Research Goals

Rethinking of Paradigms in Signal Acquisition

The aim is to rethink the approaches in signal acquisition. Classical paradigms often lead to highly redundant and inflexible measurement signals with additional subsequent steps for evaluation. Redundancy involves additional expenditure while in most cases, only few parts of the massive amount of data is expedient. This outdated approach is expected to be replaced by the new philosophy in acquisition, to focus on relevant data already in the acquisition step and to exploit accessible prior knowledge. This allows the development of adaptive, self-learning sensors technologies which derive the next appropriate measurement from the previous acquired data and the constantly changing test environment, and which monitor themselves.

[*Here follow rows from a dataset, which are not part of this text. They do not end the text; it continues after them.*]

DFT results

structural model 2 of SiO2 on (001)-oriented Si, interstitial H (charge +1; 2.5 Å into the Si from the interface; nearest its centre are H at 0.0 Å, Si at 1.7 Å and Si at 1.7 Å) in a stack; PBEsol on HSE06 geometries (remark: atoms' shifts narrowly missed their lab check; one small model of the interface); initial-state Si 2p XPS shift produced by the defect at a single atomic site 4.0 Å from its center 0.38 eV; initial-state Si 2p XPS shift produced by the defect at a single atomic site 4.1 Å from its center 0.26 eV; initial-state Si 2p XPS shift produced by the defect at a single atomic site 4.2 Å from its center 0.30 eV
nitrided SiO2 on the 4H-SiC{0001} faces, O vacancy (charge 0; 4.6 Å into the amorphous SiO2 from the interface at the Si face (0001) of 4H-SiC; nearest its centre are Si at 1.3 Å, Si at 1.3 Å and O at 2.4 Å) in a stack; PBEsol on HSE06 geometries (remark: atoms' shifts narrowly missed their lab check; one small model of the interface); defect-induced Si 2p BE shift without final-state effects (mean of 2 atoms 1.3 Å from the defect center) -0.04 eV; defect-induced O 1s XPS binding energy shift in the initial-state approximation for the one atom of the lower-valued of 2 types located 2.4 Å from the center of the defect -0.06 eV; change in O 1s binding energy on introducing the defect (initial-state model, single atom, higher in value of 2 kinds of site 2.4 Å from the defect centre) 0.09 eV; defect-induced O 1s BE shift without final-state effects (mean of 2 atoms 2.5 Å from the defect center) -0.01 eV; defect-induced O 1s XPS binding energy shift in the initial-state approximation for the one atom of the lower-valued of 2 types located 2.6 Å from the center of the defect -0.04 eV; change in O 1s binding energy on introducing the defect (initial-state model, single atom, higher in value of 2 kinds of site 2.6 Å from the defect centre) 0.02 eV
SiO2 with an underlying Si3N4 layer, Si dangling bond (backed by two N and one O) (charge +1; 1.9 Å into the amorphous Si3N4 from the interface; nearest its centre are Si at 0.0 Å, O at 1.6 Å and N at 1.7 Å) in a stack; PBEsol on HSE06 geometries (remark: atoms' shifts narrowly missed their lab check; one small model of the interface); initial-state Si 2p XPS shift produced by the defect at a single atomic site 2.6 Å from its center 1.02 eV; initial-state N 1s XPS shift produced by the defect at a single atomic site 2.8 Å from its center 0.86 eV; defect-induced Si 2p XPS binding energy shift in the initial-state approximation for the one atom of the lower-valued of 2 types located 2.8 Å from the center of the defect 0.67 eV; change in Si 2p binding energy on introducing the defect (initial-state model, single atom, higher in value of 2 kinds of site 2.8 Å from the defect centre) 0.85 eV; initial-state Si 2p XPS shift produced by the defect at a single atomic site 2.9 Å from its center 0.80 eV; defect-induced N 1s XPS binding energy shift in the initial-state approximation for the one atom of the lower-valued of 2 types located 3.1 Å from the center of the defect 0.58 eV
HfO2/SiO2 on Si(001), Si dangling bond (backed by two Si and one O) with added Cl (charge 0; 0.2 Å into the Si from the Si/SiO2 interface at the channel's upper face; nearest its centre are Cl at 1.0 Å, Si at 1.0 Å and O at 2.3 Å) in a stack; PBEsol on HSE06 geometries (remark: atoms' shifts narrowly missed their lab check; one small model of the interface); initial-state Si 2p XPS shift produced by the defect at a single atomic site 4.0 Å from its center 0.03 eV; initial-state Si 2p XPS shift produced by the defect at a single atomic site 4.1 Å from its center 0.00 eV; initial-state Si 2p XPS shift produced by the defect at a single atomic site 4.3 Å from its center -0.02 eV; defect-induced Si 2p BE shift without final-state effects (mean of 2 atoms 4.4 Å from the defect center) 0.00 eV
SiO2 on Si0.75Ge0.25(001) pseudomorphic to Si, O vacancy (charge 0; 3.0 Å into the amorphous SiO2 from the interface; nearest its centre are Si at 1.3 Å, Si at 1.4 Å and O at 2.4 Å) in a stack; PBEsol on HSE06 geometries (remark: atoms' shifts narrowly missed their lab check; one small model of the interface; the alloy is an ordered stand-in); initial-state Si 2p XPS shift produced by the defect at a single atomic site 1.3 Å from its center -0.02 eV; initial-state Si 2p XPS shift produced by the defect at a single atomic site 1.4 Å from its center 0.00 eV; defect-induced O 1s BE shift without final-state effects (mean of 4 atoms 2.4 Å from the defect center) 0.05 eV; defect-induced O 1s BE shift without final-state effects (mean of 2 atoms 2.6 Å from the defect center) -0.04 eV; initial-state O 1s XPS shift produced by the defect at a single atomic site 3.2 Å from its center 0.04 eV; initial-state Si 2p XPS shift produced by the defect at a single atomic site 3.3 Å from its center -0.02 eV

Self-learning Sensors Technology for Optimal Measurement Planning

Complex sensing systems, in particular those focused on physically interpreted signal generation and interaction volumes applying acoustical, ultrasound-based, thermal or radiographical techniques for materials and products and using sophisticated and closely interacting microelectronics, generate a massive amount of data (big sensor data with several terabytes). The acquisition of this data and its processing to relevant signal information requires short processing times near real-time. The contained information is supposed to be compressed without loss, transferred in following data streams and allocated for further processing.
Such an approach demands measurements and subsequent signal processing not to be considered separately but as one unit. It is feasible when appropriate, physically motivated models of the measurement process are accessible which allow derivations for optimized measurement planning. Therefore, the modelling of test processes is essential for this project.

The aim is to establish algorithmic developments and microelectronic implementations for ‘slim’ (narrowed down to the most necessary) signal generation, and techniques for adaptive signal acquisition and electronics-related, lossless signal processing reduced to relevant data.